Study text:
______
Enforcing data transfer from one party to another is a hard problem in byzantine environments, because lack of communication is subject to the Fisherman’s dilemma. If the data transfer fails, an outside party cannot attribute whose fault it is (at least not without recording the data request and the response in a blockchain, which is intractable in this case due to the large data volume).
Script execution is possible on all Edge nodes (Access, Observer, Archive Node) if desired by the operator
Script execution is an add-on service that can be added to any edge node. The edge node’s owner should be able to configure whether their edge node provides script execution as a service to the community, or whether they only want to offer private script execution.
Replicate data optimistically without waiting for sealing
We aim to make data available to the external clients as soon as it is executed (goal 6.) Waiting for sealing is not a long-term option, as sealing by itself adds some seconds of latency.
As soon as an execution node has committed to its result (execution receipt recorded in block), we have a relatively high assurance for its correctness, because the execution node would be slashed if the data is later found to be incorrect. In most cases, this could be a sufficient guarantee for clients to accept the execution result.
Nevertheless, for safety-critical applications, the clients may want to wait for sealing. We want to make the option available to clients to choose the assurance level that provides an optimal tradeoff between safety and latency for their particular application. In particular, a client should be able to specify whether it is willing to trust some particular execution node(s) and accept their results as soon as they are available. Another practically useful option could be for client to specify that they desire at least k execution nodes to have committed to the same result before accepting it. A very small number of available conditions would likely be already immensely useful.
Rich support for observing state transitions, i.e. utilizing events
Context:
Flow is a computation platform, with the central goal to maintain an execution state and evolve this state over time through state transitions. The state (at the end of a block) is well observable through cadence scripts. But the state transitions lack observability. We have events that can expose information about the state transition (similar to log messages of conventional software).
Impact (hypothesis)
In many cases, things happening on-chain are relevant for the outside world. But it is hard (conceptually complex and engineering intensive) for developers to build systems that follow what happens on-chain. Thereby, we create an incentive for a developer to move their logic off-chain into an environment they control and that is easily observable for them. Then, Flow is used like a data storage system, where all the logic happens off-chain and only the result is committed back to the chain.
However, moving logic off-chain undermines Flow’s value proposition of composability. If there is little logic on-chain, there is nothing to compose or build on-top. The value of composability critically hinges on a great platform experience for observing state transitions, i.e. supporting data-rich events.
Long-term Vision:
Filtering and indexing as a service on Edge nodes including trustless event retrieval.
The following filtering functions are potentially broadly useful to address the majority of use cases:
- filtering by type of event
- secondary filtering on event fields by their value (bucketing could be a viable approach, similar to prometheus)
- Type hierarchy for events (probably requires additional cadence features). This would allow queries like “give me all NFT-mint events”. Conceptually, this is very similar to interfaces in programming languages, just applied to data structures. When a developer is specifying that their event is ‘of type NFT-mint’, the event must at least contain the data fields as specified in the abstract type (and potentially more).
______
Prompt: Using the text on Flow's Edge nodes and data availability, explain in one to three sentences why there is relatively high assurance that a result is correct once an execution node has committed to it.

Source data:
______
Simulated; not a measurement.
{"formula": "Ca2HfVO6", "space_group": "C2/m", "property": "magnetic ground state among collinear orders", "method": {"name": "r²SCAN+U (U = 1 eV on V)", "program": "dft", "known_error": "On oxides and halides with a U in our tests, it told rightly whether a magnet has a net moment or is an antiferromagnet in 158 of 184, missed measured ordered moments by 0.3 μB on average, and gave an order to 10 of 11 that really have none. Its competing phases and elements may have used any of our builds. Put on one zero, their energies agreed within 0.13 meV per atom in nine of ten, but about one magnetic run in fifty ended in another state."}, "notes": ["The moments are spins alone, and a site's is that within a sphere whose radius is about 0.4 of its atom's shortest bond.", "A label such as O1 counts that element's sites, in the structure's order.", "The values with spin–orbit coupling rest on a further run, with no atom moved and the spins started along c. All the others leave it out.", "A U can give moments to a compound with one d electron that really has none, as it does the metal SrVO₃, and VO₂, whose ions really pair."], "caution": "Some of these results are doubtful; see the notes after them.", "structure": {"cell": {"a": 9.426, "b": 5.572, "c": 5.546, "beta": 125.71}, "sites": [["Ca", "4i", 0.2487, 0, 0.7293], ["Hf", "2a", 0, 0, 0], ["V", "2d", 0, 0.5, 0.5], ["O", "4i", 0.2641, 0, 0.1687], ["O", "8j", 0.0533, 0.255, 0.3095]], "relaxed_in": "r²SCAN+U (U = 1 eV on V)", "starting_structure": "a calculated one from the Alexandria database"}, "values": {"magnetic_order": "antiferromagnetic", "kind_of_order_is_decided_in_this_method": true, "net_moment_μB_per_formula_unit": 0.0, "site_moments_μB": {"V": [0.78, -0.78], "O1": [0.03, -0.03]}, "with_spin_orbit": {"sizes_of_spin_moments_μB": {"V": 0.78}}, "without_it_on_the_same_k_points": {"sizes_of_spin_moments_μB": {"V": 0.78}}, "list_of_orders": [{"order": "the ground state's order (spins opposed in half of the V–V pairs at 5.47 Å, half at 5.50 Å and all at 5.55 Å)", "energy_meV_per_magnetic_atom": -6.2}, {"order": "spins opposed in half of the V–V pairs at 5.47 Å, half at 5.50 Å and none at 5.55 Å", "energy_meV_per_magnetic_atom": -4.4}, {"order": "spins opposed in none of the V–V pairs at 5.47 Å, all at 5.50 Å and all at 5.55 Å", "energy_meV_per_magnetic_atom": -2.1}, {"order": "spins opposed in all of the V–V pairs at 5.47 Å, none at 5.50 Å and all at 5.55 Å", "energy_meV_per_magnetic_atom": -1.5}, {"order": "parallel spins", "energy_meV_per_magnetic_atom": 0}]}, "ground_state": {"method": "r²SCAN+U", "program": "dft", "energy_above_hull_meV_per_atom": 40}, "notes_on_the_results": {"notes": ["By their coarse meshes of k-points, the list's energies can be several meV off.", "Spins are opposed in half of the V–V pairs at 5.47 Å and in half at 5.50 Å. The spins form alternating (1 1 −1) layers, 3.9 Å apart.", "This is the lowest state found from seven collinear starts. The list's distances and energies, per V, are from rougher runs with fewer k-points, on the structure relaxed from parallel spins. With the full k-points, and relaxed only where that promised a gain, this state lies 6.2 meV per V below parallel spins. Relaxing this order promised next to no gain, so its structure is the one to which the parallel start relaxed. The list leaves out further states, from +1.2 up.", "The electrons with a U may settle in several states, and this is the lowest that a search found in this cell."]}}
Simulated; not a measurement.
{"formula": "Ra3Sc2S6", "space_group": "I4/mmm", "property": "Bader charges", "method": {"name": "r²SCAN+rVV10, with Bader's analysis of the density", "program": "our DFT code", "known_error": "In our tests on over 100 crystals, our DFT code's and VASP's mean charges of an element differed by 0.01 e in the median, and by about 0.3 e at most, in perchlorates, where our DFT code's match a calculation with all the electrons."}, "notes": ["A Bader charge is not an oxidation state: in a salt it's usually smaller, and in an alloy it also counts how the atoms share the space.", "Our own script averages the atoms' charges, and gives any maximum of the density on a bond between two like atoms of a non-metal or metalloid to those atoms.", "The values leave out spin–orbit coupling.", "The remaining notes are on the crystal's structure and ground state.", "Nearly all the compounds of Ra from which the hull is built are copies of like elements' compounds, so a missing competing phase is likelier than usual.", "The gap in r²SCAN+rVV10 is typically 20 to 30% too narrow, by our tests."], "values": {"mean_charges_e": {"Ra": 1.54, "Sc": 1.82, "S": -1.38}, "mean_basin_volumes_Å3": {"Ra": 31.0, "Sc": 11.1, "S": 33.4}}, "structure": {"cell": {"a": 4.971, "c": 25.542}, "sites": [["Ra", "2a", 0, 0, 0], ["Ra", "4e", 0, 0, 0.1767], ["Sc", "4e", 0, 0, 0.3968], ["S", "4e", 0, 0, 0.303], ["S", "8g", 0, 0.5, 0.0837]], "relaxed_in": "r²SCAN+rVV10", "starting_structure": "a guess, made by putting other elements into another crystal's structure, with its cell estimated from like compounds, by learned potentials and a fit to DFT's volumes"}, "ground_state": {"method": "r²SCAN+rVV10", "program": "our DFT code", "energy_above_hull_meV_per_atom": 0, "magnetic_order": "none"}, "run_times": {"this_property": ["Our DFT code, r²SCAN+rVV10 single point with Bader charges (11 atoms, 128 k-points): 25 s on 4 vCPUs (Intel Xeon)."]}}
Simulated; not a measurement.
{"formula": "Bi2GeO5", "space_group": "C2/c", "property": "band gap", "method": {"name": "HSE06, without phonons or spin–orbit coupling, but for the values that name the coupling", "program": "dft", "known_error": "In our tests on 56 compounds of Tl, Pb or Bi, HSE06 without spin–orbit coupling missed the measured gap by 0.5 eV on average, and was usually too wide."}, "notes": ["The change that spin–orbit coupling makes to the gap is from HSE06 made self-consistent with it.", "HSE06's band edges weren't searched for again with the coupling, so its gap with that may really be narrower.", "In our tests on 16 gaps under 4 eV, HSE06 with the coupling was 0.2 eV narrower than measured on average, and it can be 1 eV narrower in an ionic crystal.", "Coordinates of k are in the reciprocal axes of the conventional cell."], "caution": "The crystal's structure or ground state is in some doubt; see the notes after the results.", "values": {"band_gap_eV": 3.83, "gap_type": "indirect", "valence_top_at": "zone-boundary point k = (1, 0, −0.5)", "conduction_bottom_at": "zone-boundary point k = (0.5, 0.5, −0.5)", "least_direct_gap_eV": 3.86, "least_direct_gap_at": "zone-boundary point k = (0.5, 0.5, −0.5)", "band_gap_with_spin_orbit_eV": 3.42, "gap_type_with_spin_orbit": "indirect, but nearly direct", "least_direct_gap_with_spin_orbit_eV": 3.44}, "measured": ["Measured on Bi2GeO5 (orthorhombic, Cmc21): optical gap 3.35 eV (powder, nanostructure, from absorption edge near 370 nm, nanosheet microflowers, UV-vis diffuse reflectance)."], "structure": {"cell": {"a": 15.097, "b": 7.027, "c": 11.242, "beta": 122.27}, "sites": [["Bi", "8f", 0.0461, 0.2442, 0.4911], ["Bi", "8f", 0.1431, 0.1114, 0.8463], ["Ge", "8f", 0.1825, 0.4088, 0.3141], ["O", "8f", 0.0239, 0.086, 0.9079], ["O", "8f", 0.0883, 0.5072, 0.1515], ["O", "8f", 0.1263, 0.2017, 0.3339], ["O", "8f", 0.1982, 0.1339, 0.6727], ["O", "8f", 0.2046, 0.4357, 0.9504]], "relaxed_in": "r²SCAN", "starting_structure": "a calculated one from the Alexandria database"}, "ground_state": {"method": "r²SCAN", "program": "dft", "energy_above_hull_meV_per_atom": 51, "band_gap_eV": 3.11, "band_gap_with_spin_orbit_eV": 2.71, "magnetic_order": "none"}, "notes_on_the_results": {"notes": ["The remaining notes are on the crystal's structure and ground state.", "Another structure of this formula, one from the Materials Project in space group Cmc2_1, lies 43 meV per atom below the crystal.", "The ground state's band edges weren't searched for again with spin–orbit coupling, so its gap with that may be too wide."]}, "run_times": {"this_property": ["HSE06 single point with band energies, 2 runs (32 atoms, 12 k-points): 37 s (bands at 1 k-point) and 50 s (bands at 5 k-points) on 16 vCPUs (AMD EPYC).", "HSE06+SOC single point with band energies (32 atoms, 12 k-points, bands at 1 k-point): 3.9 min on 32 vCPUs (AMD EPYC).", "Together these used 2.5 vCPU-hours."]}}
______
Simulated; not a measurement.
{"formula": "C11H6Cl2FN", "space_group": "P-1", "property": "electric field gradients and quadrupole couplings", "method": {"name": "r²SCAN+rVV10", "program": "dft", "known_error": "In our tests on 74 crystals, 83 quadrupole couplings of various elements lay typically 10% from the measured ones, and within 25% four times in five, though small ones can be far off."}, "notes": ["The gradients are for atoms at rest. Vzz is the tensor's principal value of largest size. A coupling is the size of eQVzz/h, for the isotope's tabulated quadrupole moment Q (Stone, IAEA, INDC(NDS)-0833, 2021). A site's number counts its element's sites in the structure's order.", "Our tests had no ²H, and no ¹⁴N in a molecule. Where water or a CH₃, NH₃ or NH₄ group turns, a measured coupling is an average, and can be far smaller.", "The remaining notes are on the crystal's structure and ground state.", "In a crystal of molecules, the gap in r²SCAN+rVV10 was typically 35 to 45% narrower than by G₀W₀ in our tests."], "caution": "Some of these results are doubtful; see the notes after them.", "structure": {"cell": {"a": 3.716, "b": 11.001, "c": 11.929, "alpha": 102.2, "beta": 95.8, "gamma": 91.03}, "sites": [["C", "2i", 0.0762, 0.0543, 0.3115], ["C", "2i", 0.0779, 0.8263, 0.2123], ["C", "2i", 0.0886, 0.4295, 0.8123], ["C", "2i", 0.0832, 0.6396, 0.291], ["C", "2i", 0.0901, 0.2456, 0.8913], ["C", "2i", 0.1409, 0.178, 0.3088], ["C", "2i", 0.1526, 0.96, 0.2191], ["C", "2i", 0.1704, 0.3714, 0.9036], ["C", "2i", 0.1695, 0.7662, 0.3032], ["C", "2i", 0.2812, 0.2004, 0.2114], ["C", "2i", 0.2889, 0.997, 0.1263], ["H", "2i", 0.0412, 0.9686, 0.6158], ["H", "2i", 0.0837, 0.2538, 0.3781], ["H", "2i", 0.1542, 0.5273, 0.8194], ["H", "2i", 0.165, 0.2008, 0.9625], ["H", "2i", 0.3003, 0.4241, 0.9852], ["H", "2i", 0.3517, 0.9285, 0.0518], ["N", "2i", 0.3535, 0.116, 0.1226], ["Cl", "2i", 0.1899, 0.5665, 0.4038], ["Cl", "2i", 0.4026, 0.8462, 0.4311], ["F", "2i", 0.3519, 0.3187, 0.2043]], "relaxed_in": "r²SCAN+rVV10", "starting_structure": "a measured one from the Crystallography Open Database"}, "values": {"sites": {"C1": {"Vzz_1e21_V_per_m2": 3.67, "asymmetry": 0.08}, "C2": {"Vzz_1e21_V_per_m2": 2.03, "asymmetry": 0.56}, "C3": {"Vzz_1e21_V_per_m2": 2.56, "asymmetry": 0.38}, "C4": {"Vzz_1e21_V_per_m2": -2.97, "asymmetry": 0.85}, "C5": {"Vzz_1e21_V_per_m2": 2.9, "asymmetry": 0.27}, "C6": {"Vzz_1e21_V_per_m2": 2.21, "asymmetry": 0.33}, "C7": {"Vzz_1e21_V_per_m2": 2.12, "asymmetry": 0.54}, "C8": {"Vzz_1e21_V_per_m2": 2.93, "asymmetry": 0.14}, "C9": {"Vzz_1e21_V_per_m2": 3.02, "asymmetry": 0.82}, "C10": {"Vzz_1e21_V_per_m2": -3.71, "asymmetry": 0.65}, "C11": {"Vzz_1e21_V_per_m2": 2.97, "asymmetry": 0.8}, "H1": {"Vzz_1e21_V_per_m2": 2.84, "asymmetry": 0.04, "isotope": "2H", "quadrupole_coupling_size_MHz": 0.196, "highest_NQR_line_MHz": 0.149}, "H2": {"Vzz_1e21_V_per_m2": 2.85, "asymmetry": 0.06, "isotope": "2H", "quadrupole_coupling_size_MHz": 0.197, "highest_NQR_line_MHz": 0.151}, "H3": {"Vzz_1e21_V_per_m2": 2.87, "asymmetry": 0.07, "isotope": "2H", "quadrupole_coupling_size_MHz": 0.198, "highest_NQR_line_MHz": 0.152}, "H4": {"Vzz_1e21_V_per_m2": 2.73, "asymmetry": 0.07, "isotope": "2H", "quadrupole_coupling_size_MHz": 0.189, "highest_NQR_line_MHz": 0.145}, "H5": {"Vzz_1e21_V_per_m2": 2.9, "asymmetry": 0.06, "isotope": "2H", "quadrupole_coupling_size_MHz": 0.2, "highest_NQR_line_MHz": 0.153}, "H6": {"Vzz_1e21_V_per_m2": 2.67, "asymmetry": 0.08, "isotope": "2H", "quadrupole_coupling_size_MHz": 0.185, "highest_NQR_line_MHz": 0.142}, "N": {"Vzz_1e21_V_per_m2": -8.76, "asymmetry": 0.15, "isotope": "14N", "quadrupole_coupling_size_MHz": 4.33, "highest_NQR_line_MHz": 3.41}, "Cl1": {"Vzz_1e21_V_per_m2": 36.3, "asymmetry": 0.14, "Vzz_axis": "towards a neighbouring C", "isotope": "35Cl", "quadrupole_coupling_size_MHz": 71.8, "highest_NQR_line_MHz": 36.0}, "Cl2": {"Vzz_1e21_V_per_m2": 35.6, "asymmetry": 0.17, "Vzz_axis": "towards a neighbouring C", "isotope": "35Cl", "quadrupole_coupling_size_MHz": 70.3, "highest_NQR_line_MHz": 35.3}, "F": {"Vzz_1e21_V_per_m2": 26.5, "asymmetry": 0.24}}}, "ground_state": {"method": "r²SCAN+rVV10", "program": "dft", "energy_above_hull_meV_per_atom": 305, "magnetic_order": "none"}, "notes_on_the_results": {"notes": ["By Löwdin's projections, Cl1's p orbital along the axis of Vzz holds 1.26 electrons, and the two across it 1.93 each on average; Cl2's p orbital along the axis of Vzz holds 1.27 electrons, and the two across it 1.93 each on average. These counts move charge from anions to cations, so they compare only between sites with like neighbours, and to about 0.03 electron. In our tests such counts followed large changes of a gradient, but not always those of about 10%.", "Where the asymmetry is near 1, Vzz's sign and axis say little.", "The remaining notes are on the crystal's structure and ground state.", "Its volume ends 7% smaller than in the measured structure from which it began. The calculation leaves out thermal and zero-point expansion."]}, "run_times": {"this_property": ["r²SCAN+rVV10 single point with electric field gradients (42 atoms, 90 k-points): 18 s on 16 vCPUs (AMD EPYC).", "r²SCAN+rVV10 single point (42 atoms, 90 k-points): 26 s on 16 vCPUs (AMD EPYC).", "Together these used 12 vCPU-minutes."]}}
______
Answer to the exercise: The execution node would be slashed if the data is later found to be incorrect. For this reason, there is relatively high assurance of the result's correctness as soon as the node's execution receipt is recorded in a block.